[PROBLEM TO SOLVE]: Each line in the entries below that contains the word "most" counts once. Report how many there are and nothing more.

[GIVEN ENTRIES]:
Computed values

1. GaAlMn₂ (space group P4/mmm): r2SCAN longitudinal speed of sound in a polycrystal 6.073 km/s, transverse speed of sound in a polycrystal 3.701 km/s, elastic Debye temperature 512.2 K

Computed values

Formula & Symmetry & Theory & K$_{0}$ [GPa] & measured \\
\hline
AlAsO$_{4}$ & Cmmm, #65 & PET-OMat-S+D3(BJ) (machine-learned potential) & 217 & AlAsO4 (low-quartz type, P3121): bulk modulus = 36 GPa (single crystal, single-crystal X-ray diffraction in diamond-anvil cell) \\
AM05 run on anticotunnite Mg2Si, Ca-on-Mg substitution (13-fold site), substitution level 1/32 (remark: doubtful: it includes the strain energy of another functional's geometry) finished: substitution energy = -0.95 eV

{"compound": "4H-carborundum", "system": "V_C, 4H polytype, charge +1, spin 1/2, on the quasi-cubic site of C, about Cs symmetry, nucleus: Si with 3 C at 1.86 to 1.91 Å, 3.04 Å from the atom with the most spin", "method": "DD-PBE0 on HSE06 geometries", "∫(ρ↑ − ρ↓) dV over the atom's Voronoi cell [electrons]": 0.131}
* * *
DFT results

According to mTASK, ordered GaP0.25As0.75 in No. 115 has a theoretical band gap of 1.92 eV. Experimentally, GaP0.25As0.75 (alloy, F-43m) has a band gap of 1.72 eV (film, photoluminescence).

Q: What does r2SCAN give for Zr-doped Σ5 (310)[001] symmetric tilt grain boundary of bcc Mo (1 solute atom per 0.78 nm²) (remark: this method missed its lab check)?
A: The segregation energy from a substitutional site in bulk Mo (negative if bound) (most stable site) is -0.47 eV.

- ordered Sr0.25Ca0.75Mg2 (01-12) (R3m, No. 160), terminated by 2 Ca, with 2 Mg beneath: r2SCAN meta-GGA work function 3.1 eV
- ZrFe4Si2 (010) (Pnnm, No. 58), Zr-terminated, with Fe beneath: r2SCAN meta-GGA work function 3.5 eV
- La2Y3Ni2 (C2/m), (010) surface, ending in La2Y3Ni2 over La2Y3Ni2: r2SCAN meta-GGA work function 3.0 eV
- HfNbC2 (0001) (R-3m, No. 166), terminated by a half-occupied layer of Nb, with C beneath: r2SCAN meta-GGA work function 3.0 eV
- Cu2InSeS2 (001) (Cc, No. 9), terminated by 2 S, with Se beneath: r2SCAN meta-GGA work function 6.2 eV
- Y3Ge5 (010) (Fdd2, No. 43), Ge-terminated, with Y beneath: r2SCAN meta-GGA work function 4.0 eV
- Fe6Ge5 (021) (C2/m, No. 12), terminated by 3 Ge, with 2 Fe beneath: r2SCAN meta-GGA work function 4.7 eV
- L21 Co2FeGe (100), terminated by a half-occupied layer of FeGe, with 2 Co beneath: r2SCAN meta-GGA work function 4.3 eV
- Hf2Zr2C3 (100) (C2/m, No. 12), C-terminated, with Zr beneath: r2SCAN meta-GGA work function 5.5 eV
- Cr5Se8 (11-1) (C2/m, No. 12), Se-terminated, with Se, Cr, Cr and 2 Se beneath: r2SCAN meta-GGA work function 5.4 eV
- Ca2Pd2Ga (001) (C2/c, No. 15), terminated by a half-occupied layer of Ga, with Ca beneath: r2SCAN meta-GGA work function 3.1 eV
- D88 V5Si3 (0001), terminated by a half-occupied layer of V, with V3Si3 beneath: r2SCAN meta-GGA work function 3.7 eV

[RESULT FOR THIS TASK]: 2